King Edward VI Foundation has developed a vision and ethos for the Academy. The ‘ethos’ is what the culture of the Academy will be like – the thinking and values that will shape the way it works. The vision of the Academy is how that ethos will look and work in the Academy, how it will impact on the day-to-day. This vision and ethos will help us to make the Academy a place where students fulfill their real potential.
The Academy will become a beacon of aspiration for the children of the local community and will work with that community to provide an entirely comprehensive education for all of its students. It will blend excellence in academic, vocational and extra-curricular activity to allow them all to succeed in ways most appropriate to them and their talents. The Academy will ensure that all students receive a well-rounded education which goes well beyond their academic study. It will offer a rich and diverse educational experience designed to broaden their horizons and to raise awareness of what is possible for them as individuals, increasing their ambition.
Through strong pastoral systems, the Academy will nurture a caring environment, which values and respects diversity and which seeks to recognise and reward all skills, abilities and achievements. The King Edward VI Foundation has values which can be shared with the local community of Sheldon Heath to maximise the achievements of the students within the Academy. The Foundation's vision is that:
- A culture of high aspiration and the celebration of high achievement in academic, vocational and personal contexts can encourage all students to achieve their potential.
- A demonstrable interest in, and commitment to each student through effective pastoral systems makes them feel safe, valued and prepared to learn.
- A well-rounded education, extending beyond academic study and offering rich and diverse opportunities, enables all students to broaden their horizons and to feel that they can succeed at something relevant to them as individuals.
- The development of a strong and thriving sixth form at the Academy is essential for progression in the education of its students and will enhance provision in East Birmingham as a whole.
- Providing opportunities for students to practice leadership skills and to make a contribution to the development of their Academy will give students pride in their school and will support positive behaviour and discipline.
- The specialisms of Science and Performing Arts can be maximised through high quality teaching and learning, resources and accommodation to offer choice, diversity and achievement for all talents.
- Strong partnerships with the local and wider community can be used to enhance the curriculum offered to students and to develop a sense of ownership amongst local residents.
- Access to new technologies will give students the confidence to participate and lead in a rapidly changing society.
The Academy will be in a partnership with the King Edward VI Foundation, operating under the King Edward VI Academy Trust Birmingham. This means that it will benefit from links with other schools which are part of the same foundation. This partnership will help students to grow academically, vocationally, socially and morally, so that they leave the Academy as independent, co-operative, responsible and creative young adults able to cope with the challenges and changes they face throughout their lives. Together with relevant qualifications this will prepare students for entry to Further and Higher Education and the world of work.

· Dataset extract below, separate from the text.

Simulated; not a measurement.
{"formula": "SmScO3", "space_group": "Pnma", "property": "permittivity and refractive index", "units": {}, "notes": ["A static permittivity can change greatly with temperature where a phonon is soft.", "The starting structure is a measured one from the Crystallography Open Database, with 20 atoms in the primitive cell.", "Our PAW files hold the 4f electrons of Sm in the core, as those of a trivalent ion, so its 4f moments and levels are left out unless a method treats that shell by name.", "A method without structure_from relaxed the crystal itself. Its time sums all of its runs on this crystal, with any search of magnetic orders. A method with structure_from starts from that ground state, whose runs its time leaves out, and so does one with relaxed_again_from, which then relaxes the crystal by its own method. Runs on elements and free atoms, which many crystals share, are mostly left out too. Machines differ, so like runs' times can differ severalfold. K-points are counted before symmetry."], "notes_on_several_methods": [{"methods": ["B3LYP", "HSE06", "HSE06+D3", "HSEsol", "PBE0", "r²SCAN0", "r²SCANh"], "note": "The force constants come from a coarser k-mesh than usual, and are corrected by the change that r²SCAN shows between the two."}], "caution": "Some of these results are doubtful; see the notes after them.", "measured": [{"quantity": "static permittivity", "value": 24, "conditions": "a mean over directions, at room temperature, by capacitance measurements, on single crystals", "source": "Coh et al., arXiv:1005.2767, 2010"}, {"quantity": "static permittivity along a", "value": 19.9, "conditions": "along a, at room temperature, by capacitance measurement, on a single crystal", "source": "Coh et al., arXiv:1005.2767, 2010", "remark": "In this crystal's measurements, a, b and c should be those of about 5.76, 7.97 and 5.53 Å. They haven't been renamed to suit the calculated cell, which may name its axes otherwise, as may the papers."}, {"quantity": "static permittivity along b", "value": 29, "conditions": "along b, at room temperature, by capacitance measurement, on a single crystal", "source": "Coh et al., arXiv:1005.2767, 2010", "remark": "In this crystal's measurements, a, b and c should be those of about 5.76, 7.97 and 5.53 Å. They haven't been renamed to suit the calculated cell, which may name its axes otherwise, as may the papers."}, {"quantity": "static permittivity along c", "value": 23.1, "conditions": "along c, at room temperature, by capacitance measurement, on a single crystal", "source": "Coh et al., arXiv:1005.2767, 2010", "remark": "In this crystal's measurements, a, b and c should be those of about 5.76, 7.97 and 5.53 Å. They haven't been renamed to suit the calculated cell, which may name its axes otherwise, as may the papers."}], "calculated": {"the local density approximation": [{"method": "LDA", "program": "our DFT code", "structure_from": "LDA", "calculation": "the dielectric response", "values": {"static permittivity": 23.5, "static permittivity along a": 21.2, "static permittivity along b": 24.1, "static permittivity along c": 25.0}, "details": {"static permittivity": "a mean over directions, with 21.2 along a, 24.1 along b and 25 along c of the calculated Pnma cell"}, "minus_measured": {"static permittivity": -0.5, "static permittivity along a": 1.3, "static permittivity along b": -4.9, "static permittivity along c": 1.9}, "vCPU_hours": 0.49, "longest_run": "Our DFT code, LDA DFPT Γ-point phonons, permittivity and Born charges with their ground state (20 atoms, 36 k-points, 144-point k-mesh for the field's response in a reduced basis): 1.9 min on 16 vCPUs (AMD EPYC)"}], "GGAs": [{"method": "BLYP", "program": "our DFT code", "structure_from": "BLYP", "calculation": "the dielectric response", "values": {"static permittivity": 29.2, "static permittivity along a": 25.7, "static permittivity along b": 32.2, "static permittivity along c": 29.8}, "details": {"static permittivity": "a mean over directions, with 25.7 along a, 32.2 along b and 29.8 along c of the calculated Pnma cell"}, "minus_measured": {"static permittivity": 5.2, "static permittivity along a": 5.8, "static permittivity along b": 3.2, "static permittivity along c": 6.7}, "vCPU_hours": 0.89, "longest_run": "Our DFT code, BLYP DFPT Γ-point phonons, permittivity and Born charges with their ground state (20 atoms, 36 k-points, 144-point k-mesh for the field's response in a reduced basis): 3.3 min on 16 vCPUs (Intel Xeon)"}, {"method": "PBE", "program": "our DFT code", "structure_from": "PBE", "calculation": "the dielectric response", "values": {"static permittivity": 27.6, "static permittivity along a": 24.6, "static permittivity along b": 29.4, "static permittivity along c": 28.7}, "details": {"static permittivity": "a mean over directions, with 24.6 along a, 29.4 along b and 28.7 along c of the calculated Pnma cell"}, "minus_measured": {"static permittivity": 3.6, "static permittivity along a": 4.7, "static permittivity along b": 0.4, "static permittivity along c": 5.6}, "vCPU_hours": 0.72, "longest_run": "Our DFT code, PBE DFPT Γ-point phonons, permittivity and Born charges with their ground state (20 atoms, 36 k-points, 144-point k-mesh for the field's response in a reduced basis): 2.7 min on 16 vCPUs (AMD EPYC)"}, {"method": "PBEsol", "program": "our DFT code", "structure_from": "PBEsol", "calculation": "the dielectric response", "values": {"static permittivity": 25.0, "static permittivity along a": 22.5, "static permittivity along b": 26.1, "static permittivity along c": 26.5}, "details": {"static permittivity": "a mean over directions, with 22.5 along a, 26.1 along b and 26.5 along c of the calculated Pnma cell"}, "minus_measured": {"static permittivity": 1.0, "static permittivity along a": 2.6, "static permittivity along b": -2.9, "static permittivity along c": 3.4}, "vCPU_hours": 0.93, "longest_run": "Our DFT code, PBEsol DFPT Γ-point phonons, permittivity and Born charges with their ground state (20 atoms, 36 k-points, 144-point k-mesh for the field's response in a reduced basis): 3.5 min on 16 vCPUs (AMD EPYC)"}, {"method": "revPBE", "program": "our DFT code", "structure_from": "revPBE", "calculation": "the dielectric response", "values": {"static permittivity": 29.6, "static permittivity along a": 26.2, "static permittivity along b": 32.1, "static permittivity along c": 30.6}, "details": {"static permittivity": "a mean over directions, with 26.2 along a, 32.1 along b and 30.6 along c of the calculated Pnma cell"}, "minus_measured": {"static permittivity": 5.6, "static permittivity along a": 6.3, "static permittivity along b": 3.1, "static permittivity along c": 7.5}, "vCPU_hours": 0.42, "longest_run": "Our DFT code, revPBE DFPT Γ-point phonons, permittivity and Born charges with their ground state (20 atoms, 36 k-points, 144-point k-mesh for the field's response in a reduced basis): 94 s on 16 vCPUs (AMD EPYC)"}, {"method": "RPBE", "program": "our DFT code", "structure_from": "RPBE", "calculation": "the dielectric response", "values": {"static permittivity": 30.5, "static permittivity along a": 26.9, "static permittivity along b": 33.2, "static permittivity along c": 31.3}, "details": {"static permittivity": "a mean over directions, with 26.9 along a, 33.2 along b and 31.3 along c of the calculated Pnma cell"}, "minus_measured": {"static permittivity": 6.5, "static permittivity along a": 7.0, "static permittivity along b": 4.2, "static permittivity along c": 8.2}, "vCPU_hours": 0.95, "longest_run": "Our DFT code, RPBE DFPT Γ-point phonons, permittivity and Born charges with their ground state (20 atoms, 36 k-points, 144-point k-mesh for the field's response in a reduced basis): 3.6 min on 16 vCPUs (AMD EPYC)"}], "GGAs with dispersion forces": [{"method": "PBE+D3", "program": "our DFT code", "structure_from": "PBE+D3", "calculation": "the dielectric response", "values": {"static permittivity": 25.5, "static permittivity along a": 23.0, "static permittivity along b": 26.8, "static permittivity along c": 26.8}, "details": {"static permittivity": "a mean over directions, with 23 along a, 26.8 along b and 26.8 along c of the calculated Pnma cell"}, "minus_measured": {"static permittivity": 1.5, "static permittivity along a": 3.1, "static permittivity along b": -2.2, "static permittivity along c": 3.7}, "vCPU_hours": 0.72, "longest_run": "Our DFT code, PBE+D3 DFPT Γ-point phonons, permittivity and Born charges with their ground state (20 atoms, 36 k-points, 144-point k-mesh for the field's response in a reduced basis): 2.7 min on 16 vCPUs (AMD EPYC)"}, {"method": "revPBE+D3", "program": "our DFT code", "structure_from": "revPBE+D3", "calculation": "the dielectric response", "values": {"static permittivity": 25.5, "static permittivity along a": 23.0, "static permittivity along b": 26.7, "static permittivity along c": 26.8}, "details": {"static permittivity": "a mean over directions, with 23 along a, 26.7 along b and 26.8 along c of the calculated Pnma cell"}, "minus_measured": {"static permittivity": 1.5, "static permittivity along a": 3.1, "static permittivity along b": -2.3, "static permittivity along c": 3.7}, "vCPU_hours": 0.56, "longest_run": "Our DFT code, revPBE+D3 DFPT Γ-point phonons, permittivity and Born charges with their ground state (20 atoms, 36 k-points, 144-point k-mesh for the field's response in a reduced basis): 2.1 min on 16 vCPUs (AMD EPYC)"}], "meta-GGAs": [{"method": "r²SCAN", "program": "our DFT code", "structure_from": "r²SCAN", "calculation": "the dielectric response", "values": {"static permittivity": 23.9, "static permittivity along a": 21.4, "static permittivity along b": 25.1, "static permittivity along c": 25.1}, "details": {"static permittivity": "a mean over directions, with 21.4 along a, 25.1 along b and 25.1 along c of the calculated Pnma cell"}, "minus_measured": {"static permittivity": -0.1, "static permittivity along a": 1.5, "static permittivity along b": -3.9, "static permittivity along c": 2.0}, "vCPU_hours": 1.4, "longest_run": "Our DFT code, r²SCAN DFPT Γ-point phonons, permittivity and Born charges with their ground state (20 atoms, 36 k-points, 144-point k-mesh for the field's response in a reduced basis): 21 min on 4 vCPUs (Intel Xeon 6975P-C)"}, {"method": "r²SCAN", "program": "VASP 6.6.1", "structure_from": "r²SCAN", "calculation": "the dielectric response", "notes": ["VASP calculated the response to a field from finite fields, and the vibrations at Γ from displacements in r²SCAN, for the crystal as our DFT code relaxed it."], "values": {"static permittivity": 23.9, "static permittivity along a": 21.5, "static permittivity along b": 24.8, "static permittivity along c": 25.2}, "details": {"static permittivity": "a mean over directions, with 21.5 along a, 24.8 along b and 25.2 along c of the calculated Pnma cell"}, "minus_measured": {"static permittivity": -0.1, "static permittivity along a": 1.6, "static permittivity along b": -4.2, "static permittivity along c": 2.1}}, {"method": "r²SCAN+D3", "program": "our DFT code", "structure_from": "r²SCAN+D3", "calculation": "the dielectric response", "values": {"static permittivity": 23.1, "static permittivity along a": 20.8, "static permittivity along b": 24.1, "static permittivity along c": 24.3}, "details": {"static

There is another partnership which we hope will play an important role in making the Academy a success: a partnership with parents. This is essential to ensure that students are able to achieve their potential and the Academy will encourage parents to feel that they are valued and able to contribute to the process of educating their child.
The Academy and the Sponsor supports the “Every Child Matters” agenda and its recognition that every child has a right to achieve and have access to the resources and systems which meet their needs, whatever those needs are. Students with special education needs and those who are “looked after” will be given particular support. Being an ‘extended school’ means offering a programme of activity and resources to students, their families and the wider community. It’s a way of supporting cohesion, regeneration and the enjoyment of everyone in the community as well as our students.
We will, with the support of partnerships with a range of providers be delivering an extended school programme. Learning is greatly enhanced when students are supported by effective and committed teaching and support staff. Working in partnership with the Foundation, the Academy will provide quality training, management systems and staffing structures which will support its staff so they can enjoy their work and maximise their effectiveness.
All academies have a sponsor or sponsors. King Edward VI Sheldon Heath Academy is sponsored by the Schools of King Edward VI Foundation, operating under the King Edward VI Academy Trust Birmingham. The King Edward VI Foundation dates back to 1552 when a school was established in Birmingham with the permission of King Edward VI. The Sponsor has a national reputation for academic excellence, particularly in the sciences. It serves the city of Birmingham and the surrounding areas with excellent schools offering students a wide ranging and exciting education.
The Sponsor is keen to expand its work across the city and region, and is always looking for exciting new ways of doing this. Sheldon Heath Community Arts College closed at midnight on 31 August 2010, with King Edward VI Sheldon Heath Academy opening as an Academy on the 1st September 2010. As from 1st September 2017, KESH is a member of the King Edward VI Academy Trust Birmingham.
The site formed part of a large area acquired by Birmingham City Council in 1948. From before the 1880s most of the site was agricultural land crossed by several field boundaries. Small ponds were present on the north and south east boundaries. Another larger pond or area of flooding in a field is shown on the 1940s photograph spanning the north boundary. The site was prepared for development in the 1950s with the ponds infilled, the school opening in 1955. The surrounding area was developed for residential purposes in the 1940s and 1950s.